When visiting Tommy’s aunt at Sunny Ridge old people’s home, Tuppence meets Mrs Lancaster who, seeing her looking at the fireplace, asks “Was it your poor child?” then goes on to say “That’s where it is, you know. Behind the fireplace.”
Three weeks later Aunt Ada has died in her sleep and the only trace of Mrs Lancaster is a picture of a house that she gave her before she was taken away by relatives. A house that Tuppence has seen once before, if only she could remember where.
So while Tommy attends the annual conference of the International Union of Associated Security, she wends her way through the English countryside to find the mystery house and to see whether Mrs Lancaster really did know about a historic crime.
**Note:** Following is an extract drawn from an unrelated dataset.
First-principles data

With r²SCAN+rVV10, we obtain for Al(110) deposited on NdRhO₃(001) (remark: this method failed a lab check: work of separation) an ideal work of separation of 3.19 J/m2. Calculations on As₂Te₃(001) deposited on cubic ZrO₂(111) with r²SCAN+rVV10 yield an ideal work of separation of 0.352 J/m2, a shortest nearest-neighbor distance across the interface of 1.83 angstrom and an interfacial dipole of 0.208 eV. With r²SCAN+rVV10, we obtain for ZnSe(110) deposited on Bi₂Se₃(0001), coincidence cell 2 an ideal work of separation of 0.199 J/m2, a shortest nearest-neighbor distance across the interface of 3.37 angstrom and an interfacial dipole of -0.0351 eV. Calculations on Fm-3m BaF2(110) on Pnma LaGaO3(001) with r²SCAN+rVV10 yield an ideal work of separation of 0.825 J/m2, a shortest nearest-neighbor distance across the interface of 1.99 angstrom and an interfacial dipole of -2.24 eV. Calculations on SnO(001) deposited on GaP(100) with r²SCAN+rVV10 yield an ideal work of separation of 0.663 J/m2, a shortest nearest-neighbor distance across the interface of 2.83 angstrom and an interfacial dipole of -0.946 eV. With r²SCAN+rVV10, we obtain for Se(101̄0) deposited on BAsO₄(100) an ideal work of separation of 0.162 J/m2, a shortest nearest-neighbor distance across the interface of 2.80 angstrom and an interfacial dipole of -0.00880 eV. With r²SCAN+rVV10, we obtain for a Mo(110)/In₂O₃(110) (bixbyite type) stack (remark: this method failed a lab check: a work of adhesion's change between two substrates) an ideal work of separation of 2.50 J/m2, a W_adh (upper limit 2 × metal surface energy) of 2.50 J/m2 and a contact angle of 105 °. Calculations on Fm-3m NaCl(100) on Pnma YScO3(001), fit 2 with r²SCAN+rVV10 yield an ideal work of separation of 0.591 J/m2, a shortest nearest-neighbor distance across the interface of 2.30 angstrom and an interfacial dipole of -1.26 eV. With r²SCAN+rVV10, we obtain for InN(112̄0) deposited on LiH(100) an ideal work of separation of 0.935 J/m2, a shortest nearest-neighbor distance across the interface of 1.91 angstrom and an interfacial dipole of 0.994 eV. Calculations on a Ni(111)/In₂O₃(110) (bixbyite type) stack with r²SCAN+rVV10 (remark: this method failed a lab check: a work of adhesion's change between two substrates) yield an ideal work of separation of 1.99 J/m2, a W_adh (upper limit 2 × metal surface energy) of 1.99 J/m2 and a contact angle of 101 °. Calculations on P42/nmc ZrO2(101) on P21/m V2O5(001) with r²SCAN+rVV10 yield an ideal work of separation of 0.510 J/m2, a shortest nearest-neighbor distance across the interface of 2.32 angstrom and an interfacial dipole of 0.0733 eV. Calculations on Fm-3m Ac(110) on F-43m BAs(110), fit 3 with r²SCAN+rVV10 (remark: this method failed a lab check: work of separation) yield an ideal work of separation of 1.87 J/m2. With r²SCAN+rVV10, we obtain for MgBr₂(0001) deposited on NaNO₃(0001) an ideal work of separation of 0.124 J/m2, a shortest nearest-neighbor distance across the interface of 3.22 angstrom and an interfacial dipole of 0.137 eV. With r²SCAN+rVV10, we obtain for SiO₂(001) (P4₁2₁2) deposited on SnO₂(100) an ideal work of separation of 2.05 J/m2, a shortest nearest-neighbor distance across the interface of 1.67 angstrom and an interfacial dipole of 3.73 eV. Calculations on IrO₂(100) deposited on MgSb₂O₆(100) with r²SCAN+rVV10 (remark: this method failed a lab check: work of separation) yield an ideal work of separation of 3.97 J/m2. With r²SCAN+rVV10, we obtain for RbF(100) deposited on PtP₂(100) an ideal work of separation of 0.229 J/m2, a shortest nearest-neighbor distance across the interface of 3.34 angstrom and an interfacial dipole of -0.535 eV. With r²SCAN+rVV10, we obtain for Ru(101̄1) deposited on cubic C(110), coincidence cell 2 (remark: this method failed a lab check: work of separation) an ideal work of separation of 5.34 J/m2. Calculations on GaP(110) deposited on MoO₃(100) with r²SCAN+rVV10 yield an ideal work of separation of 0.539 J/m2, a shortest nearest-neighbor distance across the interface of 1.63 angstrom and an interfacial dipole of -1.52 eV. With r²SCAN+rVV10, we obtain for F-43m ZnS(110) on I-42d AgAlS2(110) an ideal work of separation of 0.520 J/m2, a shortest nearest-neighbor distance across the interface of 2.28 angstrom and an interfacial dipole of -0.640 eV. With r²SCAN+rVV10, we obtain for a Sn(100)/N-ended ε-Fe2N-type Ta₂N(0001) stack an ideal work of separation of 0.930 J/m2, a W_adh (upper limit 2 × metal surface energy) of 0.928 J/m2 and an interface spacing of 2.03 angstrom. Calculations on Nb₂O₅(100) deposited on ZrSe₃(001) with r²SCAN+rVV10 yield an ideal work of separation of 0.343 J/m2, a shortest nearest-neighbor distance across the interface of 3.14 angstrom and an interfacial dipole of 0.396 eV. With r²SCAN+rVV10, we obtain for ZnTe(110) deposited on rhombohedral LaAlO₃(112̄0) an ideal work of separation of 0.693 J/m2, a shortest nearest-neighbor distance across the interface of 1.97 angstrom and an interfacial dipole of 0.899 eV. With r²SCAN+rVV10, we obtain for KMgF₃(110) deposited on trigonal Si₃N₄(101̄0) an ideal work of separation of 2.18 J/m2, a shortest nearest-neighbor distance across the interface of 1.63 angstrom and an interfacial dipole of -1.72 eV. With r²SCAN+rVV10, we obtain for Cr₅B₃(101) deposited on ZnSnP₂(100) (remark: this method failed a lab check: work of separation) an ideal work of separation of 3.03 J/m2.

I quite enjoyed this book up until about two thirds in and the appearance of Mr Eccles and everything went all Bertram’s Hotel for no reason whatsoever. I liked how Tuppence and Tommy both got to the same result by different means and it is good to see them at the next stage of their life together. With a better ending this would have been a fitting ending for the Beresford saga…but then we’d still have Postern of Fate to come!
Recurring Character Development
Tommy and Tuppence Beresford
Are now an elderly couple. Traces of his red hair remain but generally it is a sandy-cum-grey colour. Her black hair is now adulterated with random streaks of grey.
His mother has been dead for nearly forty years.
They’ve been married for over thirty years and their son and daughter are also married.
They honeymooned in Ostend.
She enjoys White Lady cocktails.
She has a god daughter called Anthea.
Albert Batt
Is now portly and is the Beresfords non-live-in servant.
His wife’s name is Milly and his youngest child is called Elizabeth. Some of his other children are Charlie and Jean.
Before meeting the Beresfords worked for six months with an antique dealer.
Signs of the Times
When Tommy mentions a book that teaches five year olds to paint in water colours his friend Robert says “Grandma Moses in reverse.” Anna Mary Robertson Moses (1860-1961) only started painting seriously at the age of 78 and enjoyed a very successful career despite starting so late in life.
References to Previous Works
They reminisce about the events of N or M? What they thought may happen at the end of that book can’t have come to pass.